Long known as a flower of distinction, orchid lovers often describe the plant as sensual, or majestic. Shane Carswell, an orchid enthusiast, prefers the word 'perfection.'
"I love orchids, it's just a beautiful flower," say Boca Raton resident Lauren Armetta. This past Mother's Day Armetta received 3 orchids, one of which was blue.
"It was the first time I've seen blue orchids and something told me they got to use food coloring or something," she told the Contact 5 Investigators.
"Nothing on the label in any way shape or from that says it's natural or fake," said her daughter, Eisa, who contacted the Investigators after she saw the blue-colored orchids selling for double the price of its more commonly-colored counterparts.
Armetta's suspicion only grew when it was time to water her new blue bloom.
"Once the bottom filled up and I tipped it over--- the blue water came out, it was really bright blue," said Armetta.
Turns out, Armetta's new blue orchid is actually called the Blue Mystique. The flower is dubbed the world's first phalaenopsis blue orchid.
The Contact 5 Investigators found the blue-colored orchid on display at major retailers like Home Depot and Lowe's.
At the American Orchid Society's world headquarters in Delray Beach, the Blue Mystique has been cultivating questions for months.
"We don't sell them," said chief operating officer Ron McHatton.
"We don't sell them because that would be an endorsement," said McHatton who tells the Contact 5 Investigators the Blue Mystique may be pricey, but consumers should also know it's plain.
"No they're not real blue orchids, they're white orchids that have been dyed," he said.
McHatton doesn't know exactly how the Blue Mystique gets its blue color.
So the Contact 5 Investigators contacted Silver Vase Incorporated, the company that produces the Blue Mystique.
The grower is based in Homestead, but refused to speak with the Contact 5 Investigators, cancelling our interview at the last minute. Company reps wouldn't divulge how they make the Blue Mystique, only saying it's an infusion process that is patented and kept very secret.
On its website, the company touts its blue color as, "the result of a patented process that infuses white orchids with a special medium."
"That's such a scam to charge twice the amount. it's one thing to charge $20 but $40, that's highway robbery," said Elisa Armetta who, along with her mom, just wanted the truth.

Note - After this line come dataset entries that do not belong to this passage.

Estimates, from a fitted model

# ML-estimated atomic volume Ω [Å³ per atom]; ML-estimated formation energy [eV/atom]
K2PdBrCl3 30.0 -1.58
Na7Sn2Te3F27 14.62 -2.57
C6H4MnI 13.92 0.07
Rb2CaB4H20N4 10.67 -0.41
CrC4N0.95F0.05O5 15.94 -0.98
Zr2CrH12C5Cl3 11.68 -0.52
Cl5Eu3Ge2S6 25.1 -1.66
Rb4CdI6 44.6 -1.48
RbAgSe 28.4 -0.79
RbCrAg2S4 24.5 -0.61
CsMn2GaTe4O12 16.15 -1.58
LaGeO3F 13.85 -3.13
Sc4Co 21.2 -0.23
C2/c Rb3InP2 35.3 -0.50
LiCaGeHO4 11.16 -2.33
Br3O7Pd2Y3 17.30 -2.29
LaZn2InO6 12.54 -2.26
Ge5S4 21.6 -0.30
La2Te5I2PdO13 18.58 -1.65
NaB6Br6 22.3 -0.57
Rb2Ni0.4Co0.6As2 29.4 -0.48
Yb4Ge6Pt7 17.87 -0.92
SiAu5 16.54 0.00
K4Si2Au7 25.2 -0.33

"At least market it to say not a hybrid, not natural, Mother Nature did not create this," said Elisa.
Her mom, in the meantime, feels satisfied, her suspicion was right.
"See, I was right, I knew it couldn't be real. Now it's not that appealing anymore," she said.
Armetta is also suggesting a much simpler name for the Blue Mystique.
"I would call it pretty white orchid turned blue," she said.
As a result of customer concerns, Silver Vase has developed new labels that will accompany the Blue Mystique on store shelves. The new labels state, in part, "with a little bit of magic we turn a white orchid blue."
The company also now warns customers that new blooms on the Blue Mystique will be white.